_PROBLEM DESCRIPTION_
Scan the records below for the line with "mass density: 3.86 g/cm^3" and the line with "decomposition energy ΔE_d". Repeat those two lines and every line between them exactly, and nothing else.

_GIVEN INFORMATION_
- - -
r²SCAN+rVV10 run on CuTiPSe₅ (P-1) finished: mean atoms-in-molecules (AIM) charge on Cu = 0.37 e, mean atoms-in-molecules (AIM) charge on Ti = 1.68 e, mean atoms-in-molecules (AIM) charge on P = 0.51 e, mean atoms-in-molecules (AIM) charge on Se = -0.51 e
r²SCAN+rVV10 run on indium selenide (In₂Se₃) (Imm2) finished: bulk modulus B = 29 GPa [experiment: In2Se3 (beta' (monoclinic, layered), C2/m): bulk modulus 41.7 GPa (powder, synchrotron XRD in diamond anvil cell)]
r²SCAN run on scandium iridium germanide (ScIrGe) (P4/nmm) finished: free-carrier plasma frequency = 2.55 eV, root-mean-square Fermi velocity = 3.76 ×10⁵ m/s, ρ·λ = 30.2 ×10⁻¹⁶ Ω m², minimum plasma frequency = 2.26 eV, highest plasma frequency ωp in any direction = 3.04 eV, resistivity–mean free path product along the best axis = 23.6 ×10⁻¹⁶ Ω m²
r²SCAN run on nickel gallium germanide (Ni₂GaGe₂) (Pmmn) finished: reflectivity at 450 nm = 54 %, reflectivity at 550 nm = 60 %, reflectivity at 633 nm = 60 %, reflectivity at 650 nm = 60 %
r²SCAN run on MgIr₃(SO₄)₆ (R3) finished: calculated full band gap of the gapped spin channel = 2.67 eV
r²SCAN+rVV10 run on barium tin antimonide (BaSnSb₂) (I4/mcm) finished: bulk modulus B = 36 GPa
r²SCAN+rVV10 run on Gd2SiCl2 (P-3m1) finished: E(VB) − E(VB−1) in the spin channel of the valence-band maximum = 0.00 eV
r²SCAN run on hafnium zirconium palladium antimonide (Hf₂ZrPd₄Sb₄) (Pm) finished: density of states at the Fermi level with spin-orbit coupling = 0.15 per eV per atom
- - -
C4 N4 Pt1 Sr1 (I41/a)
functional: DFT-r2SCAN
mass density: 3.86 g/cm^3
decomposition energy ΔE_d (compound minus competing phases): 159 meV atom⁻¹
- - -
_ANSWER TO THE PROBLEM_
mass density: 3.86 g/cm^3
decomposition energy ΔE_d (compound minus competing phases): 159 meV atom⁻¹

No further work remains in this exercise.